Random Number ID field 1

[rccline]

One programmer told me he used 8 to 10 digit random numbers for the ID field, rather than an Autonumber. He's said he's never had a duplicate.

How would one do this?

Thanks.

Robert

 

[Rolliee]

using vb. the function rnd() is a random number. Open a test form and put a command button on it. In the code for the command button put:

MsgBox str(rnd())

and see what happens. YOu will get a number from 0 to 1 - different with each click. Now multiply that by 10,000 and you will get a random number between 1 and 10,0000. Use the int() of that number. You may want to seed it with a date function like format(date, "yyyymmdd&quot + 2


rollie@bwsys.net

 

[rccline]

Rollie:

Thanks! Here's what I came up with for the button control:

Option Compare Database
Private Sub CreateTestID_Click()
MsgBox Str(Rnd()) * (10000000)
End Sub

How do I get that number to enter into the ID field? And how do I assure that it will not be updated; as in the autonumber field, I believe that the number entered into the field is there to stay.

Robert

 

[Rolliee]

try me.IDField = int(rnd()*1000000

rollie@bwsys.net

 

[rccline]

This works!

Private Sub CreateTestID_Click()
Me.tblTestID = Int(Rnd() * 1000000)
End Sub

(1) After the data insert, how do I lock the data, or set it to not allow update or change?

(2) I would like the random numbers to display a set number of digits 000123.

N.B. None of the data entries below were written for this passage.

Calculated properties

cubic Mg4TeO7 in F-43m, -1.2% isotropic strain within the (001) plane
functional: PBEsol
energy relative to the unstrained cell: 1.136 meV/atom
mean in-plane stress, positive in tension: -1.090 GPa

hexagonal Ru5Pt in P-6m2, +1.5% biaxial strain parallel to (0001), zero out-of-plane strain
functional: PET-OMAD-S (machine-learned potential)
energy relative to the unstrained cell: 12.72 meV/atom
mean in-plane stress, positive in tension: 9.697 GPa

orthorhombic AgCuAl2 in Pmm2, +4.5% [001] uniaxial strain, lateral dimensions fixed
functional: r2SCAN
remark: doubtful
energy relative to the unstrained cell: 12.95 meV/atom

rhombohedral Ni3Se2, -1.5% isotropic strain within the (0001) plane
functional: CHGNet 0.3.0 (machine-learned potential)
energy relative to the unstrained cell: 2.563 meV/atom
mean in-plane stress, positive in tension: -1.744 GPa

monoclinic ordered NbAs0.5P0.5 in Cc, -1.6% isotropic strain within the (001) plane
functional: PBEsol
energy relative to the unstrained cell: 9.359 meV/atom
mean in-plane stress, positive in tension: -5.662 GPa

monoclinic ordered InP0.375As0.625 in Pm, -2% isotropic strain within the (001) plane
functional: PET-OMat-S+D3(BJ) (machine-learned potential)
energy relative to the unstrained cell: 8.331 meV/atom
mean in-plane stress, positive in tension: -2.501 GPa

orthorhombic VNb2TaO8 in Cmm2, -1% isotropic strain within the (001) plane
functional: PET-OMat-S (machine-learned potential)
energy relative to the unstrained cell: 2.302 meV/atom
mean in-plane stress, positive in tension: -3.039 GPa

orthorhombic FeNiB in Ima2, [010] axis strained uniaxially by +2.4%
functional: PET-OMat-S (machine-learned potential)
energy relative to the unstrained cell: 4.347 meV/atom
uniaxial stress, positive in tension: 6.348 GPa

monoclinic Co2Ni5Al7 in P2/m, +2.4% biaxial strain parallel to (010), zero out-of-plane strain
functional: MACE-MPA-0 (machine-learned potential)
energy relative to the unstrained cell: 14.80 meV/atom
mean in-plane stress, positive in tension: 7.768 GPa

tetragonal BaTiO3 in P4mm, +1.5% biaxial strain parallel to (100), zero out-of-plane strain
functional: PBE
energy relative to the unstrained cell: 4.665 meV/atom
mean in-plane stress, positive in tension: 3.565 GPa

hexagonal ZrFe6Ge6 in P6/mmm, -1.2% isotropic strain within the (11-20) plane
functional: MACE-MPA-0 (machine-learned potential)
energy relative to the unstrained cell: 3.705 meV/atom
mean in-plane stress, positive in tension: -3.652 GPa

orthorhombic Co5Cu3 in Fmm2, -1.5% biaxial strain parallel to (010), zero out-of-plane strain
functional: PBEsol
remark: doubtful
energy relative to the unstrained cell: 7.943 meV/atom

Al2NP in P3m1, +1% biaxial strain in the (0001) plane
functional: PBEsol+D3(BJ)
energy relative to the unstrained cell: 1.850 meV/atom
mean in-plane stress, positive in tension: 1.950 GPa

anhydrite (CaSO4) in Cmcm, -4.5% biaxial strain parallel to (010), zero out-of-plane strain
functional: PBEsol
energy relative to the unstrained cell: 32.55 meV/atom
mean in-plane stress, positive in tension: -9.748 GPa

monoclinic Ga3P2N in Cc, [010] axis strained uniaxially by -1.6%
functional: SevenNet-l3i5 (machine-learned potential)
energy relative to the unstrained cell: 1.492 meV/atom
uniaxial stress, positive in tension: -1.720 GPa

tetragonal GeSi5 in I-4m2, -1% isotropic strain within the (110) plane
functional: PBEsol
energy relative to the unstrained cell: 2.138 meV/atom
mean in-plane stress, positive in tension: -1.674 GPa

(3) Should I declare a recordset for this form? Would that be the entire database or the table?

Thank you.

Robert

 

[Rolliee]

set the lock on that field not allowing it to be changed by anything but your code. This is done in the field's property fielod on the form.

Rollie E

 

[rccline]

Rolliee:

Locking the field code prohibits changes to the field from the keyboard, but pressing the command button triggers the vba code which does change the contents.

I think the vb code needs an if string...
If Me.tblTestID =0 or "", then enter number, If not MsgBox "This record cannot accept a new ID."

I Locked the field and applied the following code which does not work. I get no message box and, pressing the command button keeps changing the ID.

Private Sub CreateTestID_Click()
'MsgBox Str(Rnd()) * (10000000)
'me.IDField = int(rnd()*1000000
If (Me.tblTestID = 0) Or (Me.tblTestID = "&quot Then
MsgBox ("Record ID already exists&quot
Else
Me.tblTestID = Int(Rnd() * 1000000)
End If
End Sub

Robert

 

[Rolliee]

I think null may be getting you. If you check a field, you need a null workaround or an isnull() check. The workaround is nz() which changes a null string to "" and a null number to 0. Try combining both those tests with and

isnull(Me.tblTestID) and add your randnom number only if it is a null value.


rollie@bwsys.net

email me if you have further problems. I just cit the email notification of this thread.

 

[rccline]

Rollie:

Thank you for the excellent suggestions here and elsewhere on this website.

Robert

 

[danvlas]

Sorry to bug in... but what's the guarantee that Rnd will never return a duplicate value????

Not very likely to happen, but not impossible either...


Daniel Vlas
Systems Consultant
danvlas@yahoo.com

 

[oharab]

As I was reading this thread I was coming to the same conclusion as danvlas. There is no guarantee you will have a unique value unless you build in some validation checking. Are you sure you are not getting mixed up with replication IDs which are non-sequential, but also not random?
Just my 2p's worth.

Ben